Example embodiments are described herein with reference to the figures, which illustrate example methods, devices and program products according to various example embodiments. It will be understood that the actions and functionality may be implemented at least in part by program instructions. These program instructions may be provided to a processor of a device, a special purpose information handling device, or other programmable data processing device to produce a machine, such that the instructions, which execute via a processor of the device implement the functions/acts specified.
It is worth noting that while specific blocks are used in the figures, and a particular ordering of blocks has been illustrated, these are non-limiting examples. In certain contexts, two or more blocks may be combined, a block may be split into two or more blocks, or certain blocks may be re-ordered or re-organized as appropriate, as the explicit illustrated examples are used only for descriptive purposes and are not to be construed as limiting.
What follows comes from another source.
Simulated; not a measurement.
{"material": "amorphous Si₉₀H₁₀ at 2.382 g/cm³", "nominal_atomic_percent": {"H": 10.0, "Si": 90.0}, "how_its_cells_were_made": "Learned potentials (NEPs) cooled 6 melts of about 107 atoms (starting temperature 1900 to 2200 K) at 4.2 to 300 K/ps, at the stated density. Of several coolings of each, the amorphous one of lowest energy was annealed by the learned potential PET-MAD. The amorphous ones were 2 from NEP89 and 4 from the NEP fitted to PBEsol. VASP, in r²SCAN+rVV10 without spin, then relaxed each glass's atoms at 0 K. Springs hindered gas molecules from forming while it was hot. The density is an input. So fast a quench leaves far more dangling bonds than a real film has, and the composition may really crystallise or unmix.", "cell": "Number 3 of 6. One cell's values scatter about the glass's.", "atoms_in_the_cell": {"H": 10, "Si": 96}, "structure": {"method": "A learned potential's quench, last relaxed in r²SCAN+rVV10 by our DFT code.", "cubic_cell_side_angstrom": 12.356, "positions_angstrom": {"H": [[2.58, 3.56, 7.6], [12.13, 8.11, 5.3], [6.69, 7.77, 0.32], [1.6, 11.33, 6.71], [0.1, 0.81, 6.36], [12.32, 2.77, 7.76], [1.08, 2.59, 5.84], [8.67, 2.17, 7.06], [11.76, 12.19, 1.94], [6.03, 5.73, 0.52]], "Si": [[9.76, 9.09, 6.62], [2.05, 3.53, 0.98], [11.3, 1.22, 1.6], [9.22, 2.99, 8.25], [4.1, 5.4, 5.71], [3.17, 5.01, 7.78], [8.46, 8.96, 4.71], [4.04, 12.01, 5.51], [2.33, 8.9, 5.13], [7.5, 7.4, 10.4], [0.92, 0.12, 7.38], [3.66, 2.39, 7.04], [9.84, 6.92, 7.39], [2.34, 4.31, 11.11], [8.93, 1.08, 1.49], [3.54, 11.78, 9.45], [7.65, 6.12, 6.88], [11.05, 10.55, 5.13], [4.3, 10.09, 2.18], [2.22, 1.11, 0.43], [10.99, 5.72, 0.54], [1.7, 2.1, 10.71], [5.59, 7.13, 6.44], [2.83, 6.74, 4.28], [6.74, 11.27, 7.21], [10.47, 2.4, 5.07], [5.07, 1.51, 4.46], [11.77, 1.86, 11.72], [11.68, 5.64, 6.68], [10.8, 5.09, 10.54], [7.64, 11.95, 2.83], [9.53, 10.48, 3.34], [8.0, 9.7, 10.6], [5.38, 0.23, 10.61], [8.82, 1.04, 9.44], [3.69, 3.36, 4.44], [6.07, 2.25, 11.54], [4.27, 8.45, 7.86], [9.57, 7.05, 3.9], [6.96, 2.04, 5.57], [8.41, 3.34, 4.39], [8.93, 4.58, 0.61], [10.07, 10.25, 11.61], [9.7, 6.93, 9.67], [5.59, 0.83, 2.35], [9.73, 7.49, 1.63], [0.46, 9.99, 1.83], [7.34, 4.31, 8.3], [1.17, 6.19, 7.98], [6.59, 10.27, 1.6], [6.18, 8.52, 4.73], [5.09, 7.5, 9.84], [6.65, 0.71, 8.69], [2.41, 1.26, 8.66], [10.55, 9.63, 1.45], [3.64, 8.14, 1.1], [8.26, 1.37, 11.63], [4.31, 6.41, 2.48], [1.95, 8.33, 7.47], [9.81, 3.13, 11.35], [6.44, 6.78, 3.22], [5.93, 2.62, 7.55], [11.99, 11.42, 8.9], [0.91, 6.32, 3.07], [4.19, 5.26, 9.9], [0.72, 9.41, 9.21], [0.69, 5.66, 10.21], [1.09, 11.4, 0.04], [6.12, 10.62, 11.65], [4.5, 10.79, 7.53], [8.0, 3.13, 2.13], [9.89, 11.87, 8.11], [9.95, 0.16, 5.82], [0.11, 4.48, 1.93], [1.35, 7.92, 1.37], [0.18, 7.21, 11.86], [11.17, 3.42, 7.06], [7.44, 8.06, 1.57], [11.26, 8.53, 10.49], [1.59, 2.3, 4.47], [4.31, 9.03, 11.42], [4.37, 9.94, 4.49], [5.77, 2.9, 1.39], [6.22, 4.21, 10.3], [2.37, 10.24, 10.74], [3.96, 4.12, 2.2], [11.56, 11.98, 11.09], [11.72, 6.81, 4.69], [2.21, 0.06, 4.09], [7.14, 5.62, 11.88], [0.84, 10.48, 4.12], [3.49, 12.29, 2.02], [11.97, 2.66, 3.29], [7.94, 5.57, 4.61], [7.7, 12.22, 5.26], [8.42, 10.09, 8.26]]}}, "density": {"method": "It's an input.", "g_per_cm3": 2.38}, "pressure": {"method": "The static pressure at that density, in r²SCAN+rVV10 by our DFT code.", "known_error": "It was within 1.5 GPa of VASP's in 19 films. It depends on the quench, and isn't a prediction of a deposited film's stress.", "gpa": 3.4}, "thermal_conductivity": {"method": "Calculated by the harmonic theory of Allen and Feldman, in r²SCAN+rVV10 without spin, by our plane-wave PAW DFT code. That relaxed the cell's atoms again at its volume, to 0.003 eV/Å, and found its force constants by perturbation theory, at 500 eV and the k-point (¼, ¼, ¼). They were interpolated to 4×4×4 wavevectors. The long-ranged forces of the Born charges are left out in this cell, where the filled and empty levels at that k-point, which may be a defect's, lie within 0.5 eV, and the levels there are smeared by 0.05 eV. A mode's diffusivity sums its couplings to the others by the heat flux, and we gave that sum's delta function a Gaussian's standard deviation of 1.2 meV, which is four spacings of the lower half of the modes. The modes have Bose–Einstein statistics, and the structure is frozen at every temperature. Anharmonicity, the long free paths of sound waves, any electrons' heat and a film's interfaces are left out.", "known_error": "It failed its check, and can read far too low. For 17 films of silicon nitride, silicon and carbon at room temperature, it gave a median 0.7 of the measured value, and 0.4 to 1.0 for eight in ten. It told them apart no better than one constant does. Hydrogenated silicon came out at a third of the measured value, and a bulk diamond-like carbon at under a tenth. Three carbon films read 0.8 to 1.5 at room temperature, and 0.4 to 0.9 at 100 K.", "cautions": ["Some of these results are doubtful; see the notes after them."], "at_300_k_w_per_m_k": 0.736, "along_x_y_and_z_at_300_k_w_per_m_k": [0.758, 0.706, 0.744], "by_temperature_w_per_m_k": {"100 K": 0.437, "150 K": 0.575, "200 K": 0.656, "250 K": 0.705, "300 K": 0.736, "400 K": 0.77, "500 K": 0.788, "600 K": 0.797}, "notes_on_the_results": {"cautions": ["In this cell, halving or doubling the Gaussian changes the value at 100 K by 15%."]}}, "run_times": ["r²SCAN+rVV10 relaxation, perturbation theory and Allen–Feldman sums in our DFT code (106 atoms): 1,341 s on 16 vCPUs (AMD EPYC)."]}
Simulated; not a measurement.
{"formula": "Rb2Se2", "space_group": "P-62m", "property": "point defect", "of": {"defect": "As on Se's site", "site": ["Se", "4h", "1/3", "2/3", 0.1969]}, "method": {"name": "HSE06 supercell at one k-point, with the atoms held where r²SCAN+rVV10 left them after a search in PBEsol, and corrected for its size", "program": "VASP 6.6.1, with our DFT code for the band gap and the permittivities, and pydefect 0.10.1 for the correction"}, "notes": ["Charges from +1 to −1 were calculated, in a supercell of 48 atoms whose images lie 11.1 Å apart. There, at one mean-value k-point, away from Γ, VASP relaxed 13 defect structures with PBEsol, and then, with r²SCAN+rVV10, the best at each charge that the defect held. A relaxation stops, often at its first step in the second functional, once it is predicted to gain under 4 meV more in the first or 8 meV in the second, and that gain is counted. One that runs out of steps may have up to 50 meV left. The size correction (after Kumagai and Oba) uses a static permittivity of 4.7 to 6.8 by axis. Of two sites it is on the one that is lowest at a charge of −1, by 0.02 eV in PBEsol. Its other charges were started only there, and on another site its levels may differ.", "Each charge's spin was chosen at a k-point that splits degenerate levels, and in PBEsol unless another came close there, so a higher one may be the true one. Only the nearest neighbours are listed, so longer bonds may be left out.", "The remaining notes are on the crystal's structure and ground state.", "A real form can lie above another if it is made at high pressure or temperature. DFT can also misrank two forms, as r²SCAN puts rutile above anatase, and hcp Co above bcc.", "The gap in r²SCAN+rVV10 is typically 20 to 30% too narrow, by our tests."], "structure": {"cell": {"a": 9.272, "c": 6.145}, "sites": [["Rb", "3f", 0.3134, 0, 0], ["Rb", "3g", 0.6479, 0, 0.5], ["Se", "2e", 0, 0, 0.3045], ["Se", "4h", "1/3", "2/3", 0.1969]], "relaxed_in": "r²SCAN+rVV10", "starting_structure": "a calculated one from the Materials Project"}, "values": {"host_band_gap_eV": 1.87, "stable_charges": [1, 0], "transition_levels": [{"charges": "+1/0", "above_valence_band_eV": 0.57, "below_conduction_band_eV": 1.3}]}, "ground_state": {"method": "r²SCAN+rVV10", "program": "our DFT code", "energy_above_hull_meV_per_atom": 14, "magnetic_order": "none"}, "notes_on_the_results": {"notes": ["VASP then ran HSE06 on three of the defect's structures and on the perfect cell, with the atoms held. Those are the states that were stable in r²SCAN or might become so, and the hybrid hasn't tested any other charge. The valence-band top is the perfect cell's highest level, moved by r²SCAN's step from its k-point to the true top, and the gap of 1.9 eV is HSE06's by our DFT code.", "As the Fermi level rises through the gap, the defect's charge goes from +1 to 0. (+1/0) lies 0.57 eV above the valence-band top and 1.30 eV below the conduction-band bottom. No negative state was found to be stable in the gap (though the crossing (0/−1) lies only 0.12 eV inside the conduction band).", "Counting from the valence-band top, the study from r²SCAN+rVV10's energies, in the same gap, has (+1/0) at 0.54 eV; (0/−1) at 1.81 eV.", "At a charge of 0, with one unpaired electron and 67% of the atoms' spin on one As, it has 1 Se at 2.40 Å, where Se had 1 Se at 2.42 Å. At a charge of +1, with two unpaired electrons and 62% of the atoms' spin on one As, it has 1 Se at 2.31 Å, where Se had 1 Se at 2.42 Å.", "The remaining notes are on the crystal's structure and ground state.", "The crystal lies 14 meV per atom above another structure of this formula, one built by analogy with a form of RbTe, in space group Pbam."], "on_the_method": {"known_error": "Only two deep acceptors' levels were checked, which were 0.06 and 0.13 eV deeper than measured."}}, "run_times": {"this_property": ["Our DFT code, r²SCAN single point, 2 runs (12 atoms): 17 s (36 k-points) and 27 s (96 k-points) on 4 vCPUs (AMD EPYC).", "Our DFT code, r²SCAN single point with band energies (12 atoms, 36 k-points, bands at 44 k-points): 20 s on 16 vCPUs (AMD EPYC).", "Our DFT code, r²SCAN single point with band energies, 2 runs (12 atoms, 36 k-points): 22 s (bands at 6 k-points) and 25 s (bands at 12 k-points) on 4 vCPUs (AMD EPYC).", "Our DFT code, HSE06 single point with band energies (12 atoms, 45 k-points, bands at 1 k-point): 81 s on 16 vCPUs (AMD EPYC).", "Our DFT code, r²SCAN single point with band energies (12 atoms, 80 k-points, bands at 4 k-points): 17 s on 4 vCPUs (AMD EPYC).", "Our DFT code, r²SCAN DFPT Γ-point phonons, permittivity and Born charges with their ground state (12 atoms, 45 k-points, further k-points of its own for the field's response): 79 s on 16 vCPUs (AMD EPYC).", "pydefect, finite-size charge corrections, 14 runs: 2 to 4 s each on 4 vCPUs (AMD EPYC), summing to 35 s.", "Its runs, timed or not, include those on the perfect crystal, and the semilocal search for the defect's structures."]}}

As used herein, the singular “a” and “an” may be construed as including the plural “one or more” unless clearly indicated otherwise.
This disclosure has been presented for purposes of illustration and description but is not intended to be exhaustive or limiting. Many modifications and variations will be apparent to those of ordinary skill in the art. The example embodiments were chosen and described in order to explain principles and practical application, and to enable others of ordinary skill in the art to understand the disclosure for various embodiments with various modifications as are suited to the particular use contemplated.
Thus, although illustrative example embodiments have been described herein with reference to the accompanying figures, it is to be understood that this description is not limiting and that various other changes and modifications may be affected therein by one skilled in the art without departing from the scope or spirit of the disclosure.